So I’m home not even 24 hours when I pick up Wednesday’s NY Times to read a review of the Housewares Show. I nearly choked on my Grape Nuts as I scanned the article focusing on the preponderance of small electrics with “fast food settings.” It seems that microwaves with settings for store-bought cookie dough and frozen pizzas foretell the destruction of our civilization as we know it. “Expensive knives…and canning equipment” are “popular in some circles…But the big money is made selling appliances designed on the assumption that cooking skill matters less than shopping skill.”
Nary a mention of the rapidly growing range of green products and initiatives: cutting boards and accessories made of sustainable woods, more bamboo than ever before, water bottles and food-storage items made without BPA, insulating items made from recycled plastics, nonstick cookware made without PPFA or PFOA, improved manufacturing techniques that are cleaner and more energy efficient.
A lot of these trends weren’t around several years back but are now not only helping to increase sales but also positively impacting the manufacturing end as well.
As a long time attendee of the Housewares Show, I see this broad change as the trend. The fact is, small electrics have always thrived on wild gadgeteering and some unusual and even innovative developments.
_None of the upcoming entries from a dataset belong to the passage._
r2SCAN+rVV10 gives the etch step CF3I(g) → CF3 (on 1 O and 2 Sr) + I (on 2 Sr) (CF3I breaking its C-I bond) on SrO termination of the clean tetragonal SrTiO₃(001) surface (1.21 nm² surface cell) a Bader charge of the reacting Sr atom at the transition state of 1.61 e, a Bader charge of the reacting O atom at the transition state of -1.20 e, a Bader charge of the reacting C atom at the transition state of 1.82 e and a Bader charge of the reacting I atom at the transition state of -0.25 e.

(110)-oriented Tl2RuCl2Br4 surface (C2/m, monoclinic), 11.3 Å thick by DFT-HSE06 -> electron affinity 5.5 eV
(11-20)-oriented In3GaPSb3 surface (R3m, rhombohedral), 4.4 Å thick by DFT-r2SCAN -> electron affinity 3.7 eV
(100)-oriented K2CdGeSe4 surface (I-4, tetragonal), 7.5 Å thick by HISS -> electron affinity 3.5 eV
(11-20)-oriented SnZrBr6 surface (R-3, rhombohedral), 10.2 Å thick by r2SCAN+D3(BJ)-ATM -> electron affinity 4.6 eV
MgZn2S3 (Cmc21), (100) surface, 5.8 Å film by HISS -> electron affinity 2.9 eV
ScSbSe2Te (Cm), sheet, 2 layers by N12 (remark: doubtful) -> electron affinity 3.6 eV
PtSe2Br2, neutral V_Se center in a sheet, 20-atom supercell by DFT-HSE06 (remark: doubtful) -> electron affinity 6.1 eV
LiSbS (P21/m), (100) surface, 8.8 Å film by DFT-PBEsol -> electron affinity 4.0 eV
ZrBrCl, neutral Cl_Br center in a sheet, 36-atom supercell by SCAN+rVV10 (remark: doubtful) -> electron affinity 3.0 eV
(100)-oriented EuFCl surface (P4/nmm, tetragonal), 10.1 Å thick by DFT-r2SCAN -> electron affinity 1.3 eV
LiLaAg2P2, slab cut parallel to the (10-10) plane, thickness t ≈ 15 Å (ordered-cell indices) by DFT-HSE06 -> electron affinity 4.3 eV
WMoSi2C4 (P3m1), (11-20) surface, 7.7 Å film by DFT-r2SCAN -> electron affinity 4.7 eV
CuVO3 (Cm), (010) surface, 9.4 Å film by DFT (LDA) -> electron affinity 5.1 eV
(100)-oriented Cs2TeCl4Br2 surface (I4/mmm, tetragonal), 11.3 Å thick by DFT-r2SCAN -> electron affinity 3.9 eV
(010)-oriented scandium niobate surface (C2/c, monoclinic), 5.2 Å thick by DFT-r2SCAN (remark: doubtful: the cells may differ in a second way, such as a distortion that only some of them made, so their differences needn't come from the stated change) -> electron affinity 2.9 eV
ZrSnTe4 (Cmc21, orthorhombic), two-dimensional structure, 1-layer by rev-vdW-DF2 -> electron affinity 4.2 eV
InSnSe3 (P-1), (001) surface, 7.2 Å film by DFT-HSE06 -> electron affinity 3.3 eV
(11-20)-oriented Mg2HgZnTe4 surface (P3m1, trigonal), 6.7 Å thick by DFT-PBEsol -> electron affinity 3.6 eV
CaInBr3, slab cut parallel to the (010) plane, thickness ~14 Å, Tl replacing the outermost In atoms by DFT-PBEsol -> electron affinity 2.7 eV
(100)-oriented Ca2CrN3 surface (P-1, triclinic), 9.4 Å thick by DFT-HSE06 -> electron affinity 1.4 eV
(110)-oriented α-lithium oxide surface, 8.1 Å thick by DFT-PBEsol -> electron affinity 1.4 eV
(100)-oriented BeTl2SiTe4 surface (I-42m, tetragonal), 8.3 Å thick by DFT-r2SCAN -> electron affinity 4.8 eV
(11-20)-oriented Bi2Sb2Te3 surface (R-3m, rhombohedral), 8.7 Å thick by HISS -> electron affinity 4.2 eV
(100)-oriented BaSrMgAs2 surface (Cmc21, orthorhombic), 4.5 Å thick by DFT-PBEsol -> electron affinity 1.7 eV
| compound | space group | case | theory | result |
|---|---|---|---|---|
| ScYAsSb | R3m, #160 | - | PBEsol | average DOS within approximately ±0.4 eV of the Fermi level 0.197 states/eV per atom |
| Zr2PtPdAl2 | P-6m2, #187 | neutral Pt vacancy defect (Vac_Pt), 36-atom cell | rev-vdW-DF2 | average DOS within approximately ±0.4 eV of the Fermi level 0.600 states/eV per atom |
| TaRhCo4 | F-43m, #216 | Hf incorporated on the Ta sublattice (Hf_Ta), 1 in 4 | r2SCAN | average DOS within approximately ±0.4 eV of the Fermi level 1.018 states/eV per atom; spin polarization P close to the Fermi level -58.34 %; total magnetization of the cell 28.55 Bohr magnetons; largest local spin magnetic moment μ_spin 1.870 Bohr magnetons |
| Cu3AsS4 | P-43m, #215 | - | LDA | average DOS within approximately ±0.4 eV of the Fermi level 0.395 states/eV per atom |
First-principles data

compound & case & functional & remark & ¹⁷O C_Q [MHz] \\
\hline
a-InGaZnO4 (cooling rate 3 K/ps) & O atom (bonded to 1 In, 1 Ga and 2 Zn at 1.82 to 2.31 Å), undefected host, quenched structure no. 5 & r²SCAN with semicore states & such values missed their lab check; a learned potential made the glass & 3.34 \\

Simulation summary

Ca3MgC6 (Pm, monoclinic); hybrid DFT (HSE06) (remark: doubtful: it includes the strain energy of another functional's geometry); energy of mixing from Mg2C3 and Ca2C3 in the Pnnm structure: 20.22 meV/atom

First-principles data

At the r²SCANh level, ordered Mg0.25Cd0.75O (P3m1) shows a theoretical energy gap of 1.26 eV.

At the HSE06@PBE level, ordered W0.75Mo0.25O3 (Pmm2) (+1.5% (001) biaxial strain) shows a theoretical lowest direct bandgap of 1.937 eV.

According to PBE, KBiTe2 (potassium bismuth telluride) (R-3m) (+1.6% (0001) biaxial strain, out-of-plane dimension fixed) has an electron effective mass of 0.15 m_0.

At the HSE03 level, GaBP2 (P-4m2) shows a theoretical lowest direct bandgap of 1.233 eV.

According to PBE, ordered Sn0.2Si0.8C (I-4m2) (-0.75% (001) biaxial strain) has an atomic volume of 11.4 Å³/atom.

According to r²SCAN, an isolated sheet of elemental antimony (remark: without LO-TO splitting) has a highest optical phonon frequency at Γ of 209 cm^-1.

At the PBEsol level, silver nickel oxide (P-4m2) shows a ρ_calc of 7.135 g/cm3, an average nearest-neighbor distance of 1.961 Å, a lattice parameter a of 2.898 Å, a lattice parameter c of 11.01 Å and an average distance from the Ag site to its 4 nearest neighbors of 2.129 Å.

At the rev-vdW-DF2 level, Pb3Si5 (lead silicide) (P3m1) ([11-20]–[1-100] shear strain: +1.5%) shows a theoretical energy gap of 0.00 eV.

According to GFN1-xTB (tight binding), an isolated sheet of tungsten disulphide (uniaxial strain of +1% parallel to the shortest primitive vector) has a lowest Γ-point phonon frequency excluding acoustic modes (imaginary reported as negative) of 305.4 cm^-1.

According to PBE0@PBE, CdZn3SSe3 (R3m) (+1% strain applied along the [1-100] axis) has a theoretical energy gap of 2.78 eV.

At the MACE-MPA-0 (machine-learned potential) level, Zr4CoNi3Si4 (Pm) shows a Voigt–Reuss–Hill shear modulus of 83.63 GPa, an aggregate Young's modulus Y (VRH) of 213.3 GPa, a ν_VRH of 0.275, a longitudinal wave velocity of the polycrystalline aggregate of 6.419 km s⁻¹, a speed of sound (shear waves, polycrystal) of 3.575 km s⁻¹ and a Debye temperature derived from elastic moduli of 479.9 K.

At the PBEsol level, SrHgBr3 (strontium mercury bromide) (R3c) shows a lowest Γ-point phonon frequency excluding acoustic modes (imaginary reported as negative) of -103.3 cm^-1.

Simulation summary

crystal; symmetry; system; functional; remark; result; expt.
monoclinic Ag2Cu3NiSn2; Pm, #6; -; PET-OMat-S (machine-learned potential); -; "modulus of rigidity (Hill average) 25.67 GPa; E_Hill 70.81 GPa"; -
hexagonal Li9Ge4; P63/mmc, #194; +2.4% uniaxial strain along [0001]; DFT (PBE); -; "a-axis lattice constant 4.478 angstrom; unit-cell edge length c 24.37 angstrom; density 2.770 g cm⁻³; mean distance to the closest neighbouring atom 2.641 angstrom; smallest first-neighbour distance of germanium 2.443 angstrom; longest center-to-vertex distance in the Ge coordination polyhedron 3.224 angstrom"; unstrained Li9Ge4 (Cmcm): density = 2.62 g/cm³ (directly measured, not X-ray density)
rhombohedral Cd2AsCl; R3m, #160; -1.2% biaxial strain in the (0001) plane; CHGNet 0.3.0+D3(BJ) (machine-learned potential); doubtful: it relaxed to a cell whose proportions differ from the given one's by over 8%; "strain energy 1.662 meV per atom; average in-plane normal stress (+ tensile, − compressive) -0.843 GPa"; -
orthorhombic WTiMo2Te8; Pmm2, #25; +1.5% uniaxial strain along [100]; DFT (r2SCAN); -; electronic density of states near the Fermi level (within about 0.4 eV) 0.377 states/eV per atom; -
orthorhombic In6Ga2Te7S; Amm2, #38; -1% uniaxial strain along [100]; DFT (PBEsol); -; mean atomic volume 29.2 Å³ per atom; -
tetragonal WSO6; P4/mmm, #123; -; MACE-MPA-0 (machine-learned potential); without LO-TO splitting; highest-frequency Γ mode without LO–TO splitting 869 cm^-1; -
trigonal ordered Mg0.5Zn0.5O; P3m1, #156; +1% biaxial strain in the (11-20) plane; DFT (PBEsol); -; strain component in the direction normal to (11-20) -1.031 %; -
HfMoS4; -; 2D slab, +2.25% biaxial strain in its plane; rev-vdW-DF2; -; "electronic density of states near the Fermi level (within about 0.2 eV) 0.569 states/eV per atom; strain energy 13.14 meV per atom; mean in-plane stress (σxx + σyy)/2 (negative in compression) 2.842 N/m"; -
tetragonal YNi2B2Ge; I4/mmm, #139; -; DFT (PBEsol); -; ΔHf -0.20 eV per atom; -
cubic BaZrO3; Pm-3m; +0.8% uniaxial strain along [111]; DFT (LDA); without LO-TO splitting; highest-frequency Γ mode without LO–TO splitting 523 cm^-1; unstrained BaZrO3 (cubic perovskite, Pm-3m): highest zone-centre phonon = 516 cm⁻¹ (single crystal, infrared reflectivity with Kramers-Kronig analysis)
cubic AlB3P4; P-43m, #215; +1% uniaxial strain along [111]; DFT (PBEsol); without LO-TO splitting; highest-frequency Γ mode without LO–TO splitting 696 cm^-1; -
trigonal Sn2GeS3; P-3m1, #164; -; DFT (PBEsol); -; ΔHf -0.40 eV per atom; -
monoclinic BiSbSeTe2; C2/m, #12; -; PBE+D3; doubtful: the gap is so narrow that the bands may be crossed or inverted; calculated Eg^dir 0.069 eV; -
NaAuF4; I4/mcm; +2% biaxial strain in the (110) plane; DFT (PBE); -; "strain energy 2.116 meV per atom; average in-plane normal stress (+ tensile, − compressive) 1.145 GPa"; -
rhombohedral Hf5CO4; R-3m, #166; -; DFT (PBEsol); -; electronic density of states near the Fermi level (within about 0.2 eV) 0.367 states/eV per atom; -
trigonal Ga6PAs5; P3m1, #156; -; DFT (PBEsol); -; ΔHf -0.31 eV per atom; -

If it’s got an electrical cord, the profit margin is minuscule, perhaps even nonexistent. A basic item such as a microwave or a toaster is often the same despite its manufacturer. So segmentation is needed not only for the product but also for the mega-retailers that will be selling the nearly identical products to the consumer. It’s really more about product differentiation than product development. Hence the article’s featured toaster with built-in egg poacher.
It’s always been this way in small electrics and probably won’t change. From where I sit, it’s a nonstory.
Writing about tricked-out toasters, making snarky remarks about “the farm-to-table ethos,” and quoting Good Housekeeping and ConAgra is lazy journalism. Looking into the nonelectric categories that are definitely growing in this economy requires hard research and lots of questions. I submit that much of today’s preference for green products has been a bottom-to-top movement. One where consumers and independent store owners have made purchasing decisions that have pushed suppliers to make some real and significant changes. And if you walked the South building at McCormick it was all there to see.